Unused indexes are pure cost: they slow every INSERT/UPDATE, consume disk, bloat backups, and make autovacuum do more work — all for zero query benefit. Postgres tracks index usage for you, so finding them is a single catalog query.
The catalog view
pg_stat_user_indexes records idx_scan — how many times the planner has chosen each index since stats were last reset. An index with idx_scan = 0 has never been used.
SELECT s.schemaname,
s.relname AS table,
s.indexrelname AS index,
s.idx_scan,
pg_size_pretty(pg_relation_size(s.indexrelid)) AS size
FROM pg_stat_user_indexes s
JOIN pg_index i ON i.indexrelid = s.indexrelid
WHERE s.idx_scan = 0
AND NOT i.indisunique -- keep unique/PK constraints
AND NOT i.indisprimary
ORDER BY pg_relation_size(s.indexrelid) DESC;
Sort by size to prioritize the big wins.
The caveats that separate seniors from juniors
1. Counters reset. idx_scan resets on pg_stat_reset(), a crash, or a restore — and the counters are per-instance, not replicated.
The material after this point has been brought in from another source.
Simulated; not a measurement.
{"formula": "BaSi2O5", "space_group": "C2/c", "property": "vacancy", "of": {"defect": "O vacancy", "site": ["O", "8f", 0.0693, 0.1217, 0.1807], "charge": 0}, "method": {"name": "r²SCAN supercell, relaxed in a fixed cell", "program": "dft", "known_error": "In 25 pure metals the vacancy's energy was 0.3 eV from the measured one on average and up to 1.1 eV off, and O's in twelve oxides 0.8 eV and up to 1.9; no alloy or metallic compound was checked, and of magnetic compounds only two oxides, whose O vacancies were 0.3 and 0.9 eV too high."}, "notes": ["It is in a supercell of 96 atoms that repeats every 9.3 Å.", "In the compound the chemical potential of O is at most its element's, and wherever it is lower, the vacancy costs less by as much.", "Only the neutral defect was calculated, though in a crystal with a gap a charged one may cost less.", "An element's sites are numbered in the order in which the structure lists them.", "The remaining notes are on the crystal's structure and ground state.", "The gap in r²SCAN is typically 20 to 30% too narrow, by our tests."], "structure": {"cell": {"a": 23.231, "b": 4.657, "c": 13.655, "beta": 97.53}, "sites": [["Ba", "4a", 0, 0, 0], ["Ba", "8f", 0.1638, 0.4523, 0.4362], ["Si", "8f", 0.0664, 0.1069, 0.7711], ["Si", "8f", 0.1022, 0.4116, 0.1504], ["Si", "8f", 0.237, 0.3758, 0.1795], ["O", "4e", 0, 0.77, 0.25], ["O", "8f", 0.0705, 0.4665, 0.5498], ["O", "8f", 0.0693, 0.1217, 0.1807], ["O", "8f", 0.0864, 0.0064, 0.3789], ["O", "8f", 0.1077, 0.3792, 0.7476], ["O", "8f", 0.1687, 0.322, 0.1355], ["O", "8f", 0.2297, 0.0072, 0.9061], ["O", "8f", 0.2369, 0.4354, 0.7806]], "relaxed_in": "r²SCAN", "starting_structure": "a measured one from the Crystallography Open Database"}, "values": {"formation_energy_with_its_atom_put_in_its_element_eV": 5.43, "the_same_with_no_atom_moved_eV": 6.69, "element_as": "O₂ molecules", "change_of_net_moment_muB": 0.0}, "ground_state": {"method": "r²SCAN", "program": "dft", "energy_above_hull_meV_per_atom": 0, "magnetic_order": "none"}, "notes_on_the_results": {"notes": ["Of the sites that DFT relaxed, the cheapest is O3.", "Relaxing moves the nearest atoms: 2 Si by 0.30 Å inwards on average. The distances that shorten by 0.4 Å or more, to under 3.6 Å, are 1 Si–Si from 3.10 to 2.41 Å, 1 Ba–O from 3.58 to 3.05 Å, 1 O–Si from 3.77 to 3.32 Å, 1 O–Si from 4.16 to 3.34 Å, 1 O–Si from 3.91 to 3.43 Å and 1 O–Si from 4.26 to 3.52 Å. One further O atom moves by 0.6 Å.", "The crystal's gap in r²SCAN is 5.47 eV, and the vacancy leaves 2.0 electrons in it, about 0.7 eV above the valence band.", "A learned potential (PET-OMat) gave DFT its first guesses, and found no other low minimum by pushing the atoms around this vacancy. From the undistorted crystal, DFT reached the same energy. Also relaxed: O6, 0.10 eV higher (its largest move is O's 0.45 Å, its shortest new contact is Si–Si at 2.41 Å and its highest filled level lies about 0.7 eV above the valence band); O5, 0.12 eV higher (its largest move is O's 0.59 Å, its shortest new contact is Si–Si at 2.38 Å and its highest filled level lies about 0.7 eV above the valence band); O4, 0.12 eV higher (its largest move is Ba's 0.15 Å and its highest filled level lies about 1.9 eV above the valence band); O8, 0.13 eV higher; O7, 0.18 eV higher; O2, 0.18 eV higher; O1, 0.22 eV higher."]}, "run_times": {"this_property": ["The learned potential PET-OMat, relaxations of a supercell with a vacancy (95 atoms, 8 defect positions): 6.0 min on 16 vCPUs (Intel Xeon).", "r²SCAN relaxation in a fixed cell, 8 runs (95 atoms, 4 k-points): from 91 s (11 steps) to 8.6 min (7 steps) on 4 vCPUs, summing to 22 min.", "r²SCAN relaxation in a fixed cell, 7 runs (4 k-points): from 25 s (95 atoms, 8 steps) to 70 s (95 atoms, 9 steps) on 16 vCPUs, summing to 4.8 min.", "r²SCAN relaxation in a fixed cell, 2 runs (95 atoms, 4 k-points): 5 s (9 steps) and 7 s (16 steps) on one H100 GPU.", "r²SCAN single point, 18 runs (95 atoms): from 12 s to 70 s (both of those: 4 k-points) on 16 vCPUs, summing to 10 min.", "r²SCAN single point, 10 runs (95 atoms): from 4 s to 4 s (both of those: 4 k-points, spin-polarised) on one H100 GPU, summing to 40 s.", "r²SCAN single point, 19 runs: from 23 s (48 atoms, 8 k-points) to 2.8 min (95 atoms, 4 k-points, spin-polarised) on 4 vCPUs, summing to 26 min.", "Together these used 8.8 vCPU-hours and 52 s of an H100.", "Its runs, timed or not, include those on the perfect crystal, but not any shared ones behind its element's energy."]}}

An index reading zero may simply mean stats were reset yesterday. Trust the numbers only over a representative window (weeks, covering monthly/quarterly jobs).
2. Check replicas too. A read replica may serve queries that use an index the primary never touches. The primary's idx_scan = 0 says nothing about the standby's usage — check pg_stat_user_indexes on each replica before dropping.
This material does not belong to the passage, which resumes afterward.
[["Si", 0.0, 0.499, 0.6252], ["Si", 0.1647, 0.8327, 0.6256], ["Si", 0.002, 0.0006, 0.6256], ["Si", 0.1674, 0.3336, 0.6261], ["Si", 0.3344, 0.6674, 0.6264], ["Si", 0.3349, 0.171, 0.6258], ["Si", 0.5064, 0.5031, 0.6254], ["Si", 0.6673, 0.8317, 0.6267], ["Si", 0.4987, 0.9989, 0.6257], ["Si", 0.6659, 0.3301, 0.6242], ["Si", 0.8329, 0.6673, 0.6246], ["Si", 0.832, 0.1669, 0.626], ["C", 0.1676, 0.6669, 0.6116], ["C", 0.3321, 0.0013, 0.6121], ["C", 0.1679, 0.1683, 0.6114], ["C", 0.336, 0.5013, 0.6125], ["C", 0.5007, 0.8327, 0.612], ["C", 0.501, 0.3343, 0.6109], ["C", 0.6685, 0.6683, 0.6105], ["C", 0.8337, 1.0, 0.6124], ["C", 0.6652, 0.164, 0.6107], ["C", 0.8335, 0.4996, 0.6113], ["C", 0.0, 0.8332, 0.611], ["C", 0.0006, 0.3331, 0.6115], ["Si", 0.167, 0.6667, 0.5683], ["Si", 0.3329, 0.0004, 0.5684], ["Si", 0.1669, 0.1671, 0.5682], ["Si", 0.3339, 0.5004, 0.5686], ["Si", 0.5001, 0.8329, 0.5685], ["Si", 0.4998, 0.3333, 0.5679], ["Si", 0.667, 0.6671, 0.5679], ["Si", 0.8331, 0.9998, 0.5687], ["Si", 0.6661, 0.1657, 0.568], ["Si", 0.8334, 0.4999, 0.568], ["Si", 0.0, 0.8333, 0.568], ["Si", 0.0001, 0.3331, 0.5683], ["C", 0.1667, 0.5, 0.5538], ["C", 0.3333, 0.8333, 0.5538], ["C", 0.1667, 1.0, 0.5538], ["C", 0.3333, 0.3333, 0.5538], ["C", 0.5, 0.6667, 0.5538], ["C", 0.5, 0.1667, 0.5538], ["C", 0.6667, 0.5, 0.5538], ["C", 0.8333, 0.8333, 0.5538], ["C", 0.6667, 1.0, 0.5538], ["C", 0.8333, 0.3333, 0.5538], ["C", 0.0, 0.6667, 0.5538], ["C", 0.0, 0.1667, 0.5538], ["Si", 0.1667, 0.5, 0.5105], ["Si", 0.3333, 0.8333, 0.5105], ["Si", 0.1667, 1.0, 0.5105], ["Si", 0.3333, 0.3333, 0.5105], ["Si", 0.5, 0.6667, 0.5105], ["Si", 0.5, 0.1667, 0.5105], ["Si", 0.6667, 0.5, 0.5105], ["Si", 0.8333, 0.8333, 0.5105], ["Si", 0.6667, 1.0, 0.5105], ["Si", 0.8333, 0.3333, 0.5105], ["Si", 0.0, 0.6667, 0.5105], ["Si", 0.0, 0.1667, 0.5105], ["C", 0.1667, 0.6667, 0.4961], ["C", 0.3333, 0.0, 0.4961], ["C", 0.1667, 0.1667, 0.4961], ["C", 0.3333, 0.5, 0.4961], ["C", 0.5, 0.8333, 0.4961], ["C", 0.5, 0.3333, 0.4961], ["C",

3. Never blindly drop unique/PK or constraint-backing indexes even at zero scans — they enforce integrity and back foreign keys, regardless of query usage (the NOT indisunique/NOT indisprimary filter above).
4. Drop safely with CONCURRENTLY to avoid an ACCESS EXCLUSIVE lock, and confirm it's reversible:
DROP INDEX CONCURRENTLY orders_legacy_idx;
You can also look for rarely-used / redundant indexes — high idx_scan but low idx_tup_fetch, or an index that's a left-prefix duplicate of a composite — but the idx_scan = 0 query is the first pass.